» **Problem requirements**
According to the article on the Warren County Farmers' Market, at which school's front parking lot is the market now held?

» **Document section**
○ ○ ○ ○ ○ ○ ○
Top Story, July 15, 2017


Warren County market still thriving after relocation

 

By JANE PRIMERANO
AFP Correspondent

BELVIDERE —
It was a perfect summer Sunday on July 9.
Perfect for a Rolling Thunder motorcycle run of several hundred bikes. And perfect for the Warren County Farmers’ Market.
The market, once in Belvidere and called the Belvidere Farmers’ Market, now occupies the front parking lot of the White Township Elementary School. Farmer Kent Kimball was part of the market in Belvidere and said the present location is much busier.
Kimball is selling plenty of lettuce and greens and is setting appointments for his pick-your-own raspberries business on his nearby farm.
Customers were sampling the raspberries as they shopped.
“People get into a routine,” Maria Menegus said.
She said a couple of weeks into the market shopping picked up.
Broccoli, beets and zucchini are selling well.
So is kohlrabi, she said. She said people don’t know what to do with kohlrabi, but when she makes suggestions they are willing to take a chance. “I’ve got good reports back,” she said.
○ ○ ○ ○ ○ ○ ○
» **Dataset excerpt**
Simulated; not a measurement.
{"formula": "YAg2GaS4", "space_group": "P1", "property": "point defect", "of": {"defect": "interstitial H"}, "method": {"name": "r²SCAN supercell at one k-point, searched from several starting structures in PBEsol, corrected for its size, and set against HSE06's band edges", "program": "VASP 6.6.1, with our DFT code for the band edges and the permittivity, and pydefect 0.10.1 for the correction", "known_error": "Hydrogen's levels were 0.07 eV from measured ones on average in eight semiconductors; formation energies were 0.5 eV off for Schottky and Frenkel pairs, nearly all in halides, and a like calculation of neutral oxygen vacancies was 0.8 eV off."}, "notes": ["Charges from +1 to −1 were calculated, in a supercell of 64 atoms whose images lie 12.2 Å apart. There, at one mean-value k-point, away from Γ, VASP relaxed twelve defect structures with PBEsol, and then, with r²SCAN, the best at each charge that the defect held. A relaxation stops, often at its first step in the second functional, once it is predicted to gain under 4 meV more in the first or 8 meV in the second, and that gain is counted. One that runs out of steps may have up to 50 meV left. The size correction (after Kumagai and Oba) uses a static permittivity of 10.6 to 13.5 by axis.", "H₂ is taken as no richer than at 1000 K and 1 bar, and all else is at 0 K. Steam and hydrogen's other gaseous compounds are counted only as solids at 0 K, so in a crystal that hydrogen reduces easily the true formation energy is higher.", "Only its likeliest places were calculated, so a lower one may have been missed. Only the nearest neighbours are listed, so longer bonds may be left out.", "The remaining notes are on the crystal's structure and ground state.", "r²SCAN puts Cu's and Ag's filled d levels too high, so such a compound's gap is typically 0.6 to 1.1 eV too narrow, and can close."], "values": {"host_band_gap_eV": 1.76, "stable_charges": [1, -1], "transition_levels": [{"charges": "+1/-1", "above_valence_band_eV": 1.27, "below_conduction_band_eV": 0.48}], "formation_energy_with_fermi_level_at_valence_band_top_eV": {"+1": 0.18, "-1": 2.73}, "formation_energy_with_fermi_level_in_mid_gap_eV": 1.06, "growth_for_these_energies": {"favours_the_defect": "most", "chemical_potentials_from_elements_at_0_K_eV": {"H": -0.71}, "in_equilibrium_with": ["H₂ gas at 1000 K and 1 bar"]}}, "structure": {"cell": {"a": 7.535, "b": 7.786, "c": 7.801, "alpha": 103.25, "beta": 109.99, "gamma": 112.96}, "sites": [["Ag", "1a", 0, 0, 0], ["Ag", "1a", 0.2212, 0.9388, 0.4368], ["Ag", "1a", 0.4782, 0.1818, 0.1636], ["Ag", "1a", 0.7244, 0.4127, 0.9578], ["Y", "1a", 0.3793, 0.5927, 0.9736], ["Y", "1a", 0.8565, 0.0787, 0.4417], ["Ga", "1a", 0.4332, 0.5495, 0.5205], ["Ga", "1a", 0.9695, 0.5799, 0.5732], ["S", "1a", 0.2873, 0.372, 0.1832], ["S", "1a", 0.3479, 0.3088, 0.6533], ["S", "1a", 0.3521, 0.7784, 0.6914], ["S", "1a", 0.4241, 0.8868, 0.2559], ["S", "1a", 0.812, 0.7776, 0.6268], ["S", "1a", 0.8255, 0.7899, 0.1558], ["S", "1a", 0.8793, 0.3556, 0.2738], ["S", "1a", 0.929, 0.3911, 0.7578]], "relaxed_in": "r²SCAN", "starting_structure": "a calculated one from the Alexandria database"}, "ground_state": {"method": "r²SCAN", "program": "our DFT code", "energy_above_hull_meV_per_atom": 92, "magnetic_order": "none"}, "notes_on_the_results": {"notes": ["Aligned by the mean electrostatic potential, HSE06's valence-band top lies 0.44 eV below r²SCAN's, and its conduction-band bottom 0.18 eV above r²SCAN's, whose gap is 1.14 eV with the supercell's settings. Unless it is said below, a deep level stays put while those edges move, so its depth changes by that edge's shift.", "The level (+1/−1) takes more than one electron at once (negative U), and there the charge 0 lies 0.45 eV higher by a hydrogen-like estimate.", "At a charge of +1, it has 1 S at 1.40 Å, and one Ag atom has moved 0.7 Å away from it. At a charge of −1, it has 2 Ag at 1.76 to 2.13 Å and 1 Y at 2.31 Å, and one S atom has moved 0.9 Å away from it."]}, "run_times": {"this_property": ["Our DFT code, r²SCAN single point (16 atoms, 3×3×3 k-mesh): 25 s on 4 vCPUs (Intel Xeon).", "Our DFT code, HSE06 single point (16 atoms, 48 k-points): 3.5 min on 32 vCPUs (Intel Xeon).", "Our DFT code, r²SCAN single point with band energies (16 atoms, 4×4×4 k-mesh, bands at 4 k-points): 21 s on 16 vCPUs (Intel Xeon).", "Our DFT code, r²SCAN DFPT Γ-point phonons, permittivity and Born charges with their ground state (16 atoms, 4×4×4 k-mesh, further k-points of its own for the field's response): 5.7 min on 16 vCPUs (Intel Xeon).", "pydefect, finite-size charge corrections, 18 runs: 2 to 3 s each on 4 vCPUs, summing to 41 s.", "Its runs, timed or not, include those on the perfect crystal, and any on an element, but not those behind its hull of competing phases."]}}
○ ○ ○ ○ ○ ○ ○
» **Output for this task**
White Township Elementary School